Tomorrow will be Grant's first Varsity Football game.
I have a lot of mixed emotions and feelings about this. Since before I can remember, going to watch Grant play sports of any kind has been such a joy to me. I loved going with my parents to baseball or basketball tournaments, and I loved watching Grant play football- even when he was so young and such a baby!!! Through out college, I would go home every possible chance (every week) during football season to watch this kid play football. I was always, and still am, SO proud of him.
I have been trying to prepare myself for tomorrow for a long time. I don't think anyone really understands how bad I want to be there. Like- I would have done anything to be there. Why though, does God allow that to not happen? It doesn't seem like there is a very good reason for it- but there has to be. God is using this, or will use this to teach me something or grow a different part of me.
I'll probably cry tomorrow, like I did today and the day before, just thinking about all the games I have watched Grant play, and now.. his big Varsity debut... I miss. Geez- I sound pretty depressing don't I? It's very hard for me not to be there. "Trust in the Lord with all of your heart and lean not on your own understandings, in all of your ways acknowledge him and he will keep your paths straight." Proverbs 3:5-6. I need to do this. My faith is so weak and little. I know what is truth, but I struggle to live it. I know what is life, but I struggle to find it. I know where my help comes from... I just have to let it.

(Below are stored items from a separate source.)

Relaxed structures: P-6m2 NbN(10-10) on Pnma Ca2Si(100)

10 cells of NbN(10-10) on 2 of Ca2Si(100), with [1-21-9] along [001]; the film is strained by +3.6% and −1.3% in the plane and −0.6% along its normal. The learned potential PET-MAD placed the film on the substrate, for up to three pairs of terminations. DFT then relaxed up to 6 Å on each side of the interface, with the rest of the substrate held and the rest of the film rigid, and the same atoms of each slab alone.

The interface (48 Ca, 50 N, 50 Nb and 24 Si atoms), relaxed in r2SCAN+rVV10:
172
Lattice="0 8.9982 0 -9.618 0 0 0 0 48" pbc="T T F"
Ca -8.418 7.293 6.553
Ca -3.609 7.293 6.553
Ca -8.423 3.648 7.026
Ca -3.614 3.648 7.026
Si -6.013 5.552 7.669
Si -1.204 5.552 7.669
Si -8.417 0.95 8.084
Si -3.608 0.95 8.084
Ca -6.011 8.471 8.722
Ca -1.202 8.471 8.722
Ca -6.009 2.896 9.608
Ca -1.2 2.896 9.608
Ca -8.412 6.114 9.97
Ca -3.603 6.114 9.97
Ca -8.416 0.677 11.048
Ca -3.607 0.677 11.048
Si -6.011 8.062 11.708
Si -1.202 8.062 11.708
Si -8.416 3.563 11.755
Si -3.607 3.563 11.755
Ca -6.011 5.175 12.457
Ca -1.202 5.175 12.457
Ca -6.011 1.607 13.483
Ca -1.202 1.607 13.483
Ca -8.416 7.391 13.774
Ca -3.607 7.391 13.774
Ca -8.416 3.823 14.801
Ca -3.607 3.823 14.801
Si -8.416 0.936 15.55
Si -3.607 0.936 15.55
Si -6.011 5.436 15.503
Si -1.202 5.436 15.503
Ca -6.011 8.322 16.252
Ca -1.202 8.322 16.252
Ca -6.011 2.892 17.278
Ca -1.202 2.892 17.278
Ca -8.416 6.106 17.569
Ca -3.607 6.106 17.569
Ca -8.416 0.676 18.596
Ca -3.607 0.676 18.596
Si -8.416 3.563 19.345
Si -3.607 3.563 19.345
Si -6.011 8.062 19.298
Si -1.202 8.062 19.298
Ca -6.011 5.175 20.047
Ca -1.202 5.175 20.047
Ca -6.011 1.607 21.073
Ca -1.202 1.607 21.073
Ca -8.416 7.391 21.364
Ca -3.607 7.391 21.364
Ca -8.416 3.823 22.391
Ca -3.607 3.823 22.391
Si -8.414 0.943 23.011
Si -3.604 0.952 23.016
Si -6.011 5.436 23.093
Si -1.202 5.436 23.093
Ca -6.005 8.321 23.732
Ca -1.203 8.32 23.734
Ca -6.016 3.032 25.016
Ca -1.185 3.049 25.027
Ca -8.389 6.087 25.331
Ca -3.594 6.076 25.416
Ca -3.6 0.544 26.065
Ca -8.42 0.563 26.063
Si -1.185 7.926 26.622
Si -6.02 7.981 26.627
Si -3.601 3.418 26.983
Si -8.396 3.46 26.989
Ca -0.942 5.408 28.287
Ca -6.07 5.459 28.309
Ca -6.034 1.645 28.431
Ca -1.227 1.594 28.464
N -1.727 0.165 30.592
N -4.673 1.036 30.591
N -7.456 1.888 30.595
N -0.811 2.808 30.57
N -6.522 4.616 30.573
N -9.48 5.526 30.568
N -2.68 6.387 30.621
N -5.605 7.27 30.623
N -3.676 3.715 30.703
N -8.474 8.22 30.691
Nb -8.475 3.711 31.209
Nb -3.671 8.209 31.232
Nb -6.555 0.093 31.308
Nb -9.416 1.001 31.304
Nb -2.734 1.921 31.312
Nb -5.585 2.831 31.34
Nb -1.76 4.606 31.324
Nb -4.605 5.516 31.317
Nb -7.524 6.426 31.283
Nb -0.787 7.328 31.273
N -3.195 0.557 32.984
N -6.072 1.461 33.011
N -8.95 2.37 32.974
N -2.217 3.259 33.016
N -5.117 4.17 33.023
N -8.002 5.058 32.967
N -1.257 5.967 32.998
N -4.138 6.872 32.994
N -7.032 7.755 33.009
N -0.307 8.664 33.002
Nb -7.997 0.566 33.844
Nb -1.261 1.463 33.843
Nb -7.042 3.267 33.835
Nb -0.291 4.161 33.831
Nb -6.075 5.964 33.845
Nb -8.957 6.86 33.836
Nb -2.228 7.765 33.831
Nb -5.102 8.659 33.837
Nb -4.146 2.361 33.853
Nb -3.184 5.066 33.852
N -1.742 0.114 35.538
N -4.627 1.014 35.538
N -7.513 1.914 35.538
N -0.78 2.814 35.538
N -3.665 3.713 35.538
N -6.551 4.613 35.538
N -9.436 5.513 35.538
N -2.704 6.413 35.538
N -5.589 7.313 35.538
N -8.474 8.213 35.538
Nb -6.555 0.114 36.381
Nb -9.44 1.014 36.381
Nb -2.707 1.914 36.381
Nb -5.593 2.813 36.381
Nb -8.478 3.713 36.381
Nb -1.746 4.613 36.381
Nb -4.631 5.513 36.381
Nb -7.516 6.413 36.381
Nb -0.784 7.313 36.381
Nb -3.669 8.213 36.381
N -3.19 0.565 38.078
N -6.075 1.465 38.078
N -8.96 2.365 38.078
N -2.228 3.265 38.078
N -5.113 4.165 38.078
N -7.999 5.064 38.078
N -1.266 5.964 38.078
N -4.151 6.864 38.078
N -7.037 7.764 38.078
N -0.304 8.664 38.078
Nb -7.998 0.565 38.93
Nb -1.265 1.465 38.93
Nb -4.151 2.365 38.93
Nb -7.036 3.264 38.93
Nb -0.303 4.164 38.93
Nb -3.189 5.064 38.93
Nb -6.074 5.964 38.93
Nb -8.96 6.864 38.93
Nb -2.227 7.763 38.93
Nb -5.112 8.663 38.93
N -1.744 0.114 40.617
N -4.629 1.014 40.617
N -7.514 1.914 40.617
N -0.782 2.814 40.617
N -3.667 3.713 40.617
N -6.553 4.613 40.617
N -9.438 5.513 40.617
N -2.706 6.413 40.617
N -5.591 7.313 40.617
N -8.476 8.213 40.617
Nb -6.552 0.118 41.423
Nb -9.437 1.018 41.423
Nb -2.704 1.917 41.423
Nb -5.59 2.817 41.423
Nb -8.475 3.717 41.423
Nb -1.743 4.617 41.423
Nb -4.628 5.517 41.423
Nb -7.513 6.416 41.423
Nb -0.781 7.316 41.423
Nb -3.666 8.216 41.423

The strained slab of P-6m2 NbN(10-10) alone (50 N and 50 Nb atoms), relaxed in r2SCAN+rVV10:
100
Lattice="0 8.9982 0 -9.618 0 0 0 0 24" pbc="T T F"
N -1.735 0.115 6.653
N -4.621 1.015 6.653
N -7.506 1.915 6.653
N -0.774 2.815 6.653
N -3.659 3.715 6.653
N -6.545 4.614 6.653
N -9.43 5.514 6.653
N -2.697 6.414 6.653
N -5.583 7.314 6.653
N -8.468 8.214 6.653
Nb -6.545 0.115 7.231
Nb -9.43 1.015 7.231
Nb -2.698 1.915 7.231
Nb -5.583 2.815 7.231
Nb -8.469 3.715 7.231
Nb -1.736 4.614 7.231
Nb -4.622 5.514 7.231
Nb -7.507 6.414 7.231
Nb -0.774 7.314 7.231
Nb -3.66 8.214 7.231
N -3.178 0.565 8.988
N -6.064 1.465 8.988
N -8.949 2.365 8.988
N -2.217 3.264 8.988
N -5.102 4.164 8.988
N -7.987 5.064 8.988
N -1.255 5.964 8.988
N -4.14 6.864 8.988
N -7.026 7.763 8.988
N -0.293 8.663 8.988
Nb -7.987 0.565 9.815
Nb -1.255 1.465 9.815
Nb -4.14 2.365 9.815
Nb -7.025 3.264 9.815
Nb -0.293 4.164 9.815
Nb -3.178 5.064 9.815
Nb -6.064 5.964 9.815
Nb -8.949 6.864 9.815
Nb -2.216 7.763 9.815
Nb -5.102 8.663 9.815
N -1.734 0.115 11.514
N -4.62 1.015 11.514
N -7.505 1.915 11.514
N -0.772 2.814 11.514
N -3.658 3.714 11.514
N -6.543 4.614 11.514
N -9.429 5.514 11.514
N -2.696 6.414 11.514
N -5.582 7.313 11.514
N -8.467 8.213 11.514
Nb -6.547 0.115 12.358
Nb -9.433 1.015 12.358
Nb -2.7 1.914 12.358
Nb -5.585 2.814 12.358
Nb -8.471 3.714 12.358
Nb -1.738 4.614 12.358
Nb -4.624 5.514 12.358
Nb -7.509 6.413 12.358
Nb -0.776 7.313 12.358
Nb -3.662 8.213 12.358
N -3.182 0.566 14.054
N -6.067 1.466 14.054
N -8.953 2.366 14.054
N -2.22 3.265 14.054
N -5.106 4.165 14.054
N -7.991 5.065 14.054
N -1.258 5.965 14.054
N -4.144 6.865 14.054
N -7.029 7.764 14.054
N -0.297 8.664 14.054
Nb -7.99 0.566 14.906
Nb -1.258 1.465 14.906
Nb -4.143 2.365 14.906
Nb -7.028 3.265 14.906
Nb -0.296 4.165 14.906
Nb -3.181 5.065 14.906
Nb -6.067 5.965 14.906
Nb -8.952 6.864 14.906
Nb -2.22 7.764 14.906
Nb -5.105 8.664 14.906
N -1.736 0.115 16.593
N -4.622 1.015 16.593
N -7.507 1.915 16.593
N -0.774 2.814 16.593
N -3.66 3.714 16.593
N -6.545 4.614 16.593
N -9.431 5.514 16.593
N -2.698 6.414 16.593
N -5.583 7.314 16.593
N -8.469 8.213 16.593
Nb -6.544 0.118 17.399
Nb -9.43 1.018 17.399
Nb -2.697 1.918 17.399
Nb -5.582 2.818 17.399
Nb -8.468 3.718 17.399
Nb -1.735 4.617 17.399
Nb -4.62 5.517 17.399
Nb -7.506 6.417 17.399
Nb -0.773 7.317 17.399
Nb -3.659 8.217 17.399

I know tomorrow night at 7pm when Grant marches out there on the field in Blue and Gold withe the rest of the Birch Run Panthers, a new era begins in his life. I did get the privilege to drop him off a football camp this last time I was home. I know it sounds crazy- and I'm not his mom- but it felt like I had just let one of my own go! I cried rather heavily as I drove away recounting all of the times I dropped him off to football practice every summer in years past.

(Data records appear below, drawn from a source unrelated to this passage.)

Relaxed surfaces of Mg4FeRh5 (P4/mmm)

Miller indices refer to the conventional cell with roughly a = 3.1 Å, c = 15.5 Å. A slab's termination, or an adsorbate's site, needn't be the most stable one. Unless it was free, the lattice is the bulk crystal's, which may come from another functional.

A (110) slab (5 Fe, 20 Mg and 25 Rh atoms, net moment 23.7 μB), relaxed in r2SCAN:
50
Lattice="4.3349 0 0 0 15.3838 0 0 0 23.0098" pbc="T T F"
Mg 2.167 3.008 7.049
Mg 2.167 12.376 7.049
Mg 2.167 6.133 7.061
Mg 2.167 9.251 7.061
Rh 0 4.576 7.241
Rh 0 7.692 7.241
Rh 0 10.807 7.241
Fe 2.167 0 7.349
Rh 0 1.404 7.329
Rh 0 13.979 7.329
Rh 2.167 4.574 9.284
Mg 0 6.141 9.347
Rh 2.167 7.692 9.29
Mg 0 9.243 9.347
Rh 2.167 10.81 9.284
Fe 0 0 9.387
Rh 2.167 1.449 9.378
Mg 0 3.069 9.356
Mg 0 12.314 9.356
Rh 2.167 13.935 9.378
Fe 2.167 0 11.505
Rh 0 1.44 11.505
Mg 2.167 3.1 11.505
Rh 0 4.595 11.505
Mg 2.167 6.145 11.505
Rh 0 7.692 11.505
Mg 2.167 9.239 11.505
Rh 0 10.789 11.505
Mg 2.167 12.284 11.505
Rh 0 13.944 11.505
Fe 0 0 13.623
Rh 2.167 1.449 13.631
Rh 2.167 13.935 13.631
Mg 0 3.069 13.654
Rh 2.167 4.574 13.726
Mg 0 6.141 13.663
Rh 2.167 7.692 13.72
Mg 0 9.243 13.663
Rh 2.167 10.81 13.726
Mg 0 12.314 13.654
Fe 2.167 0 15.661
Rh 0 1.404 15.681
Rh 0 13.979 15.681
Rh 0 4.576 15.769
Rh 0 7.692 15.769
Rh 0 10.807 15.769
Mg 2.167 6.133 15.949
Mg 2.167 9.251 15.949
Mg 2.167 3.008 15.961
Mg 2.167 12.376 15.961

A (001) slab (1 Fe, 4 Mg and 5 Rh atoms, net moment 4.9 μB), relaxed in r2SCAN with the first 4 atoms held:
10
Lattice="3.0652 0 0 0 3.0652 0 0 0 28.1024" pbc="T T F"
Rh 1.533 1.533 11.824
Mg 0 0 13.382
Rh 1.533 1.533 14.943
Mg 0 0 16.477
Mg 0 0 7.224
Rh 1.533 1.533 8.653
Mg 0 0 10.261
Rh 1.533 1.533 18.071
Fe 0 0 19.515
Rh 1.533 1.533 20.846

A (105) slab (5 Fe, 20 Mg and 25 Rh atoms, net moment 23.4 μB), relaxed in r2SCAN:
50
Lattice="3.0652 0 0 0 21.7153 0 0 0 23.1974" pbc="T T F"
Mg 0 6.527 7.14
Mg 0 10.942 7.095
Mg 0 2.112 7.2
Mg 0 15.306 7.189
Rh 1.533 4.324 7.313
Rh 1.533 8.741 7.256
Rh 1.533 13.152 7.322
Rh 1.533 21.515 7.396
Rh 1.533 17.523 7.49
Fe 0 19.552 7.48
Rh 1.533 10.911 9.307
Rh 1.533 2.171 9.403
Mg 0 4.352 9.43
Rh 1.533 6.529 9.363
Mg 0 8.716 9.365
Mg 0 13.081 9.418
Mg 0 0.012 9.526
Rh 1.533 15.302 9.498
Fe 0 17.378 9.503
Rh 1.533 19.477 9.51
Rh 1.533 8.737 11.525
Mg 0 10.914 11.474
Mg 0 2.186 11.625
Rh 1.533 4.367 11.599
Mg 0 6.549 11.572
Rh 1.533 13.151 11.627
Fe 0 15.225 11.599
Rh 1.533 17.299 11.571
Mg 0 19.536 11.723
Rh 1.533 21.713 11.672
Mg 0 8.723 13.672
Rh 1.533 10.973 13.687
Fe 0 13.072 13.694
Rh 1.533 15.148 13.7
Mg 0 0.019 13.833
Rh 1.533 2.206 13.834
Mg 0 4.383 13.767
Rh 1.533 6.564 13.795
Mg 0 17.37 13.78
Rh 1.533 19.54 13.891
Fe 0 10.899 15.718
Rh 1.533 12.927 15.707
Rh 1.533 8.935 15.802
Rh 1.533 4.411 15.885
Rh 1.533 17.299 15.875
Rh 1.533 21.709 15.941
Mg 0 6.623 15.998
Mg 0 15.144 16.008
Mg 0 2.208 16.057
Mg 0 19.508 16.103

A (111) slab (5 Fe, 20 Mg and 25 Rh atoms, net moment 22.9 μB), relaxed in r2SCAN with the first 18 atoms held:
50
Lattice="4.3349 0 0 2.1674 15.5357 0 0 0 24.8539" pbc="T T F"
Rh 4.335 0.496 10.587
Mg 2.167 2.101 10.813
Rh 4.335 3.62 11.027
Mg 2.167 5.167 11.245
Rh 4.335 6.709 11.463
Mg 2.167 8.252 11.68
Rh 4.335 9.799 11.898
Mg 2.167 11.318 12.112
Rh 4.335 12.923 12.338
Fe 2.167 14.326 12.536
Rh 2.167 0.194 12.733
Mg 4.335 1.799 12.96
Rh 2.167 3.318 13.174
Mg 4.335 4.864 13.391
Rh 2.167 6.407 13.609
Mg 4.335 7.95 13.826
Rh 2.167 9.496 14.044
Mg 4.335 11.015 14.258
Mg 2.167 8.938 7.327
Rh 4.335 7.451 7.393
Rh 4.335 10.389 7.691
Mg 2.167 11.972 7.683
Rh 4.335 13.507 8.186
Fe 2.167 14.893 8.378
Rh 2.167 0.757 8.568
Mg 4.335 2.391 8.556
Rh 2.167 3.904 8.938
Mg 4.335 5.446 9.079
Rh 2.167 7.01 9.17
Mg 4.335 8.588 9.615
Rh 2.167 10.147 9.735
Mg 4.335 11.609 9.983
Rh 2.167 13.191 10.209
Fe 4.335 14.618 10.416
Rh 2.167 12.6 14.452
Fe 4.335 14.028 14.648
Rh 2.167 15.447 14.853
Mg 2.167 1.51 15.07
Rh 4.335 2.995 15.361
Mg 2.167 4.564 15.543
Rh 4.335 6.127 15.736
Mg 2.167 7.627 16.076
Rh 4.335 9.188 16.119
Mg 2.167 10.712 16.509
Rh 4.335 12.355 16.498
Fe 2.167 13.74 16.671
Rh 4.335 15.136 16.881
Mg 4.335 1.132 17.376
Rh 2.167 2.659 17.365
Mg 4.335 4.251 17.659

My brother and sister are my best friends. There is not anything that has ever come between us. We have been through thick and thin, through the best of times and the worst of times and we are still standing. I am so thankful and so blessed to be called their sister- and I hope they know every day, no matter how far away from them I am- how deeply I love them.
I always wondered where I would be when Grant started playing Varsity football. I never thought I'd miss it. I never thought I'd be here. I never knew the day would come... but it's here!
Grant- #20! I'm so proud of you and I can't wait to see you play. I love you so much!